India is South Asia's economic powerhouse: US

"We have a deep, abiding relationship with India that functions constructively on so many levels, and also a deep, abiding respect for Indian culture and for the Indian people, the world's largest democracy and economic powerhouse in South Asia," State Department spokesperson Mark Toner told reporters Monday.


Referring to Secretary of State Hillary Clinton's meeting with Indian Foreign Secretary Nirupama Rao here Friday in preparation for Obama's visit, he said "they discussed the wide range of issues that are integral to our strategic partnership" but gave no details.

Meanwhile, America's second top diplomat has said the strategic bilateral dialogue that the US is having with India would be very much on display during Obama's visit to India in early November.

"It is important also to stress the enhanced strategic dialogue that we now have with India, which has taken place on two rounds and which will be very much on display when the president visits India in a few months time," US Deputy Secretary of State James Steinberg said in a speech Monday.

Friday's Clinton-Rao meeting was intended to "show the breadth of that relationship and the increasing importance that we attach to that comprehensive partnership, as we call it", he said in his speech on "Impact of US-China Relations in Asia".

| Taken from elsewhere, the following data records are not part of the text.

## a free-standing (001) film of 6 cation layers cut from monoclinic (P21/c) HfO2, with 2 HF taken up on each face per 26 Å² cell
r2SCAN+rVV10 results
remark: not checked against measurements
surface energy (mean of both faces, relative to the crystal and free HF at 0 K): -0.69 J/m²
energy relative to the bulk monoclinic (P21/c) phase and free HF at 0 K: -189.8 meV per cation
energy change from the bare film (per HF taken up, negative if favorable): -2.242 eV

## isolated GaN(10-10) slab of 6 cation planes built from the P6_3mc wurtzite phase, 2×1 cell, with 5 H2O taken up on each face per 33 Å² cell
r2SCAN on r2SCAN+rVV10 geometries results
remark: the same calculation in r2SCAN+rVV10 missed its lab check
surface energy (mean of both faces, relative to the crystal and free H2O at 0 K): -1.52 J/m²
energy change from the bare film (per H2O taken up, negative if favorable): -1.402 eV

## TiSi (201) surface (space group Pnma), outer planes as cut: Ti/Ti/TiSi/Si at depths of 0.0/0.1/0.7/1.3 Å, axes: 6.5 × 3.6 × 5.0 Å
optB88-vdW//rev-vdW-DF2 results
remark: not checked against measurements
surface energy (at mid-range chemical potentials): 2.70 J/m²

## unsupported (001) nanosheet comprising 6 cationic layers of m-Hf0.5Zr0.5O2 (P21/c), Hf and Zr in alternate planes, with 1 HF taken up on each face per 27 Å² cell
one-shot HSE06 on r2SCAN+rVV10 orbitals and geometries results
remark: not checked against measurements
surface energy (mean of both faces, relative to the crystal and free HF at 0 K): 0.14 J/m²
energy relative to the bulk monoclinic (P21/c) phase and free HF at 0 K: 39.1 meV per cation
energy of the crystal that it was cut from relative to the bulk monoclinic (P21/c) phase: 0.1 meV per cation
energy change from the bare film (per HF taken up, negative if favorable): -2.328 eV

## (210) slab in vacuum with 11 cation layers cleaved from bulk rock-salt MgO (space group Fm-3m), bare
r2SCAN on r2SCAN+rVV10 geometries results
remark: not checked against measurements
surface energy (mean of both faces): 1.87 J/m²
energy relative to the bulk rock salt (Fm-3m) phase: 415.6 meV per cation
magnitude of the difference between its faces' vacuum levels: 0.00 eV

## a free-standing (010) film of 6 cation layers cut from polar orthorhombic (Pca21) ZrO2, polar axis c, with 2 H2O taken up on each face per 27 Å² cell
PBEsol on r2SCAN+rVV10 geometries results
remark: the same calculation in r2SCAN+rVV10 missed its lab check
surface energy (mean of both faces, relative to the crystal and free H2O at 0 K): -0.17 J/m²
energy change from the bare film (per H2O taken up, negative if favorable): -1.576 eV

## 5-cation-layer CeO2(111) slab (fluorite, Fm-3m) in vacuum, bare
r2SCAN on r2SCAN+rVV10 geometries results
remark: not checked against measurements
surface energy (mean of both faces): 0.84 J/m²
energy relative to the bulk cubic (fluorite, Fm-3m) phase: 268.3 meV per cation
magnitude of the difference between its faces' vacuum levels: 0.01 eV

## isolated ZnO(10-10) slab of 6 cation planes built from the P6_3mc wurtzite phase, 2×1 cell, with 2 × (O replaced by 2 F) on each face per 34 Å² cell
LDA on r2SCAN+rVV10 geometries results
remark: not checked against measurements
surface energy (mean of both faces, relative to the crystal and free HF and H2O at 0 K): -0.10 J/m²
energy relative to the bulk wurtzite (P63mc) phase and free HF and H2O at 0 K: -17.8 meV per cation
energy change from the bare film (per O replaced by 2 F, taking up HF and giving off H2O, negative if favorable): -1.295 eV
magnitude of the difference between its faces' vacuum levels: 0.00 eV

## isolated Al2O3(100) slab of 6 cation layers built from the θ phase (C2/m), indexed on a 11.8 × 2.9 × 5.6 Å cell, 2×1 cell, with 1 NH3 taken up on each face per 33 Å² cell
r2SCAN+rVV10 results
remark: not checked against measurements
surface energy (mean of both faces, relative to the crystal and free NH3 at 0 K): 0.52 J/m²
energy relative to the bulk α (corundum, R-3c) phase and free NH3 at 0 K: 165.2 meV per cation
energy of the crystal that it was cut from relative to the bulk α (corundum, R-3c) phase: 76.9 meV per cation
energy change from the bare film (per NH3 taken up, negative if favorable): -0.970 eV

## Ir (space group Fm-3m), (7 -1 1) face, unreconstructed, vicinal to (100)
r2SCAN+rVV10 on rescaled PBEsol geometries results
remark: not checked against measurements
surface energy: 3.58 J/m²

## a free-standing (10-10) film of 2 cation layers cut from wurtzite (P63mc) AlN, bare
r2SCAN on r2SCAN+rVV10 geometries results
remark: not checked against measurements; it may have no barrier to the lower form; only metastable
surface energy (mean of both faces): 2.29 J/m²
energy relative to the bulk wurtzite (P63mc) phase: 1099.3 meV per cation
magnitude of the difference between its faces' vacuum levels: 0.00 eV

## TiN (553) surface (space group Fm-3m), unreconstructed, vicinal to N-ended (111), lowest-energy edge termination in PBEsol at midway chemical potentials, whose least coordinated atom is N with 3 neighbours, with 0.67 fewer N atoms per period than the crystal and its terraces would have
GGA-PBEsol results
remark: not checked against measurements
surface energy (chemical potentials midway between the pure elements' limits): 3.44 J/m²

## AlNi (space group Pm-3m), (5 -1 1) face, unreconstructed, vicinal to Al-ended (100), second lowest-energy edge termination in PBEsol at midway chemical potentials, whose least coordinated atom is Al with 6 neighbours, stoichiometric
RPBE on rescaled PBEsol geometries results
remark: not checked against measurements
surface energy (chemical potentials midway between the pure elements' limits): 1.93 J/m²

## free-standing brookite TiO2(210) slab with 4 cation layers, indexed on a 9.2 × 5.4 × 5.1 Å cell, bare
r2SCAN on r2SCAN+rVV10 geometries results
remark: not checked against measurements
surface energy (mean of both faces): 0.91 J/m²
magnitude of the difference between its faces' vacuum levels: 0.01 eV

## VAl3 (space group I4/mmm), (100) surface, axes: 3.8 × 3.8 × 8.3 Å
RPBE//rev-vdW-DF2 results
remark: not checked against measurements
surface energy: 1.75 J/m²

## RhSi (102) surface (space group Pnma), outer planes as cut: Rh/Si/RhSi/Si at depths of 0.0/0.1/0.5/0.8 Å, axes: 5.6 × 3.1 × 6.4 Å
optB88-vdW//rev-vdW-DF2 results
remark: not checked against measurements
surface energy: 2.38 J/m²

## IrSi (011) surface (space group Pnma), outer planes as cut: Ir2/Ir2/Si2/Si2 at depths of 0.0/0.3/1.1/2.1 Å, axes: 5.6 × 3.3 × 6.3 Å
optB88-vdW//rev-vdW-DF2 results
remark: not checked against measurements
surface energy (at mid-range chemical potentials): 2.76 J/m²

The US recognises the new emerging nations would be an important part of the international stage, he said.

"They represent a significant enhancement of the capacity of the international community to meet the kinds of challenges that we're talking about. We don't see their rise as a zero-sum game that necessarily diminishes US interests or inevitably leads to a rivalry or competition, but we recognise that there are risks in that direction," he said.

Therefore, the US has to work hard not just with China and India and Russia, but also some of the other critical emerging powers like Indonesia, he said.

"And that's why we focused very much during this administration on strengthening dialogue between these partners, because we recognise that in order to get the positive-sum benefits and enhance the prospect of a good result over time, we need to deepen dialogue," Steinberg argued.

"The more America embeds its relationships in these, the more confidence it gives to others that its enhanced relationship with key powers like India and China or Russia will not come at the expense of smaller powers," he said.